In the listing below, locate the lines bearing the word "includes". Copy every one of them.

□ □ □

DFT results

HgMg3STe3 (space group R3m) | DFT-HSE06 | theoretical E_gap 1.30 eV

Calculated properties

DD-PBE0 on HSE06 geometries run on m-ZrO2, zirconium-site copper (Cu_Zr), charge 0, spin 1/2, about C1 symmetry, nucleus: Zr with 7 O at 2.04 to 2.27 Å, 4.74 Å from the atom with the most spin (remark: not checked against measurements) finished: quadrupole coupling eQVzz/h of ⁹¹Zr = -38.8 MHz
DD-PBE0 on HSE06 geometries run on ordered Hf0.5Zr0.5O2 (Pc), complex of an oxygen vacancy defect and hafnium-site aluminum (Vac_O–Al_Hf), polar orthorhombic phase, Hf and Zr in alternate (001) planes, charge 0, spin 1/2, on the O site with 2 Hf and 2 Zr at a mean 2.19 Å, about C1 symmetry, nucleus: Zr with 6 O at 2.04 to 2.28 Å, 3.45 Å from the atom with the most spin (remark: not checked against measurements) finished: quadrupole coupling eQVzz/h of ⁹¹Zr = 48.6 MHz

Compound, Symmetry, Case, Method, Remark, Result
LaNiSi2, "Cmcm, No. 63", "DFT-r2SCAN optimised structure, c_0 < a_0 < b_0", HSE06 + Boltzmann transport with a constant mean free path, the same calculation in r2SCAN missed its lab check; so anisotropic that a polycrystal's value can lie far from the mean, apparent carrier density from the size of the mean Hall coefficient at 295 K 3.31 ×10²² cm⁻³; Hall mobility at 295 K per nm of mean free path 1.23 cm²/(V s)
decomposition of adsorbed Al(CH2CHCH2)(CH3) to adsorbed Al(CH3) and adsorbed CH2CHCH2 on Al/Ir-terminated IrAl(110), -, -, RPBE//rev-vdW-DF2, -, activation barrier from the adsorbed reactant 0.29 eV
reaction MoH2Cp2(g) + 20 H2O(g) → Mo(s) + 10 CO2(g) + 26 H2(g), -, -, CCSD(T) with measured sublimation enthalpies, -, reaction enthalpy at 298 K 7.09 eV
amorphous Ga-Zn-O with Ga:Zn = 1:5, -, "O atom (bonded to 4 Zn; 2.31 Å from the defect) at interstitial H (charge +1; as a hydroxyl; nearest metals Zn at 2.3 Å, Zn at 2.4 Å, Zn at 2.5 Å, Zn at 2.7 Å and Zn at 2.7 Å)", r2SCAN, "not checked against measurements; a learned potential made the glass; includes a lasting rearrangement of the glass; without the cell's charged background, about 0.2 eV higher per unit of positive charge; with the core hole its sign may differ", initial-state O 1s binding-energy shift (relative to its element's mean in the defect-free film) -0.27 eV; initial-state O 1s binding-energy shift (relative to the same atom without the defect) -0.09 eV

Simulation summary

At the PBE level, L12 NbCo3 (Pm-3m) (-2% biaxial strain in the (001) plane) shows a mean density of states in a window of roughly ±0.2 eV centred on E_F of 1.031 states/eV per atom, an avg. Fermi velocity v_F of 2.547 10⁵ m/s, an elastic strain energy of 12.26 meV atom⁻¹ and a mean biaxial stress (tension positive) of -8.121 GPa. At the MACE-MPA-0 (machine-learned potential) level, TaNbW2S4Se4 (P-6m2, hexagonal) (remark: doubtful: it includes the strain energy of another functional's geometry) shows an E_f of -0.77 eV atom⁻¹. According to PBE, Pd2PBr (P-6m2, hexagonal) (remark: doubtful: it includes the strain energy of another functional's geometry) has an E_f of 0.12 eV atom⁻¹. According to PBEsol, Mn2Fe2Co10NiPd (I4/mmm) (-2% biaxial strain in the (001) plane) has a strain perpendicular to the (001) plane of 2.192 %.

Simulation summary

Ag8Al3 [C2/m, #12] by DFT (PBEsol) → K0 119 GPa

Simulation summary

Ba$_{3}$CdTa$_{2}$O$_{9}$ (P-3m1, trigonal), +1.5% isotropic strain within the (0001) plane
functional: DFT-PBE
hole mass (harmonic mean over directions): 1.436 m_e
energy relative to the unstrained cell: 4.692 meV/atom
mean in-plane stress, positive in tension: 3.463 GPa

Al5PAs3Sb (Cm)
functional: LAK
hole mass (harmonic mean over directions): 0.373 m_e

cubic BaZrO3 (Pm-3m), +1.5% biaxial strain in the (001) plane
functional: DFT-r2SCAN
remark: doubtful
hole mass (harmonic mean over directions): 1.259 m_e

Si$_{3}$N$_{2}$O$_{3}$ (Cmc2$_{1}$, orthorhombic)
functional: DFT (LDA)
remark: doubtful
hole mass (harmonic mean over directions): 1.567 m_e

LaY$_{2}$LuO$_{6}$ (Cm, monoclinic), -0.75% isotropic strain within the (100) plane
functional: DFT-PBE
remark: doubtful
hole mass (harmonic mean over directions): 3.663 m_e

WMoSe$_{3}$Te (P3m1, trigonal)
functional: PBE+D3(BJ)
hole mass (harmonic mean over directions): 1.078 m_e

NaLaZr$_{2}$O$_{6}$ (Pmma, orthorhombic), Pmma ordered phase, 67% dissimilar pairs
functional: DFT-r2SCAN
hole mass (harmonic mean over directions): 1.845 m_e
energy relative to the Imm2 order: -10.15 meV/atom

Hf$_{3}$Si$_{3}$N$_{8}$ (Pm, monoclinic)
functional: DFT-PBE
remark: doubtful
hole mass (harmonic mean over directions): 1.783 m_e

NiBrI (R3m, rhombohedral)
functional: DFT-PBE
hole mass (harmonic mean over directions): 0.692 m_e
largest spin moment on one atom: 1.252 μB

ZrGeO$_{4}$ (I-4m2, tetragonal), P = 4 GPa
functional: DFT-r2SCAN
hole mass (harmonic mean over directions): 4.800 m_e

Mg$_{2}$CdZn$_{2}$O$_{5}$ (R3m, rhombohedral), uniaxially strained by -2% along [11-20]
functional: DFT (LDA)
hole mass (harmonic mean over directions): 0.900 m_e

Si3CO8 (C2)
functional: DFT-r2SCAN
hole mass (harmonic mean over directions): 2.224 m_e

MgZnSnO$_{4}$ (Imma, orthorhombic)
functional: DFT-PBEsol
remark: doubtful
hole mass (harmonic mean over directions): 1.548 m_e

LiBaBi (P-6m2)
functional: DFT (LDA)
hole mass (harmonic mean over directions): 0.073 m_e

Mg$_{4}$HfSnO$_{8}$ (C2/m, monoclinic)
functional: DFT-r2SCAN
remark: doubtful
hole mass (harmonic mean over directions): 2.162 m_e

ZnSiN$_{2}$ (R3m, rhombohedral)
functional: DFT-PBEsol
hole mass (harmonic mean over directions): 0.564 m_e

Calculated properties

compound, space group, system, measured, method, remark, computed band gap [eV]
HfAuNiZn, "F-43m, cubic", -, -, PBEsol, -, 0.00
Ga3AlBi3As, "Pm, monoclinic", -, -, rVV10, -, 0.00
Li2AlInSe4, "I-4, tetragonal", -, -, HSE06, -, 3.20
In4GaPAs4, R3m, +1.5% biaxial strain in the (0001) plane, -, HSE06, -, 0.45
Hg2Cd4S3Se3, "P3m1, trigonal", on the lattice of Hg2Zn4S3Se3, -, sX-LDA, -, 1.00
Na2YBiTe4, "P2/m, monoclinic", +2% biaxial strain in the (100) plane, -, HSE06, -, 1.75
B20 RuGe, "P2_13, cubic", "+2% uniaxial strain along [111], other dimensions held", "unstrained RuGe (B20 cubic, P213): band gap 0.15 eV (ceramic, electrical resistivity)", HSE06, doubtful, 0.55
LiZrIrGe, F-43m, -, -, HSE06, -, 2.32
HfZr4Se10, P-3m1, "+3% uniaxial strain along [11-20], other dimensions held", -, PBE0-1/3, -, 2.15
ZrGe, Cmcm, -, "ZrGe (Pnma): band gap 0 eV (metallic, no gap)", vdW-DF-cx, -, 0.00
In3BAs4, Pmm2, -, -, HISS, -, 0.81
LaMgNi2Ga2, P-3m1, at 3 GPa, -, HSE06, -, 0.00
SnPbGe2, "Pmc2_1, orthorhombic", -, -, MGGAC, -, 0.00
MgZnSe2, R-3m, "+2% biaxial strain in the (0001) plane, other dimensions held", -, HSE06, -, 1.17
β-cristobalite SiO2, "I-42d, tetragonal", +1% uniaxial strain along [100], "unstrained SiO2 (amorphous, fused silica): band gap 9.0 eV (298 K)", GLLB-SC, -, 10.27
La2ScAlO6, "P-6m2, hexagonal", -, -, revPBE0+SOC, -, 3.71
NaBC, "P-6m2, hexagonal", -, -, HSE03, -, 0.80
Cs2NaCaF6, Fm-3m, at 6 GPa, -, HSE12s, -, 0.00
NbMoCN, "R3m, rhombohedral", at 5 GPa, -, HSE06, -, 0.00
CsKBaMnBr6, "P3m1, trigonal", -, -, B1WC, -, 4.12
LaPtAs, I41md, -, -, PBEsol, -, 0.00
AgPbTeF, P4/nmm, at 6 GPa, -, HSE12s, -, 1.30
SnRuGe, "F-43m, cubic", -, -, HSE06, -, 0.00
Rb2PdC2, "P-3m1, trigonal", on the lattice of K2PdC2, "Rb2PdC2 (P-3m1): optical gap 2.77 eV (at the absorption edge's inflection point, at an unstated temperature, by diffuse reflectance, on a powder)", GW (G₀W₀@HSE06), -, 3.01
In2Al2PAs3, P3m1, -1.2% biaxial strain in the (10-10) plane, -, DD-RSH-CAM, -, 1.71
LaYO3, "P3m1, trigonal", -0.75% biaxial strain in the (0001) plane, -, HSE06, -, 5.53
TaP, I41md, "-3.6% uniaxial strain along [001], other dimensions held", "unstrained TaP (I41md): band gap 0 eV (metallic, no gap)", revTPSS, -, 0.00
Ba2Al3Ge, "P-6m2, hexagonal", -, -, r2SCAN, -, 0.00
Ta4CuIrAl4, "Amm2, orthorhombic", -, -, r²SCAN+rVV10, -, 0.00
MgLu3O, "Pmmm, orthorhombic", -, -, PBEsol, -, 0.00
Si3Sb4, Fd-3m, -, -, HSE12s, -, 0.00
LaLu3N2Se2F2, "Cm, monoclinic", -0.5% biaxial strain in the (010) plane, -, DD-r²SCANH+SOC, -, 3.04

[r²SCAN] Hf4C2O in C2/m: Drude plasma energy ħΩ_p = 3.43 eV, root-mean-square Fermi velocity = 4.27 ×10⁵ m/s, product of resistivity and mean free path = 19.5 ×10⁻¹⁶ Ω m², ω_p,min = 2.61 eV, max. plasma freq. = 3.92 eV, ρλ product along the best axis = 15.0 ×10⁻¹⁶ Ω m²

□ □ □

The completed task:
amorphous Ga-Zn-O with Ga:Zn = 1:5, -, "O atom (bonded to 4 Zn; 2.31 Å from the defect) at interstitial H (charge +1; as a hydroxyl; nearest metals Zn at 2.3 Å, Zn at 2.4 Å, Zn at 2.5 Å, Zn at 2.7 Å and Zn at 2.7 Å)", r2SCAN, "not checked against measurements; a learned potential made the glass; includes a lasting rearrangement of the glass; without the cell's charged background, about 0.2 eV higher per unit of positive charge; with the core hole its sign may differ", initial-state O 1s binding-energy shift (relative to its element's mean in the defect-free film) -0.27 eV; initial-state O 1s binding-energy shift (relative to the same atom without the defect) -0.09 eV
At the PBE level, L12 NbCo3 (Pm-3m) (-2% biaxial strain in the (001) plane) shows a mean density of states in a window of roughly ±0.2 eV centred on E_F of 1.031 states/eV per atom, an avg. Fermi velocity v_F of 2.547 10⁵ m/s, an elastic strain energy of 12.26 meV atom⁻¹ and a mean biaxial stress (tension positive) of -8.121 GPa. At the MACE-MPA-0 (machine-learned potential) level, TaNbW2S4Se4 (P-6m2, hexagonal) (remark: doubtful: it includes the strain energy of another functional's geometry) shows an E_f of -0.77 eV atom⁻¹. According to PBE, Pd2PBr (P-6m2, hexagonal) (remark: doubtful: it includes the strain energy of another functional's geometry) has an E_f of 0.12 eV atom⁻¹. According to PBEsol, Mn2Fe2Co10NiPd (I4/mmm) (-2% biaxial strain in the (001) plane) has a strain perpendicular to the (001) plane of 2.192 %.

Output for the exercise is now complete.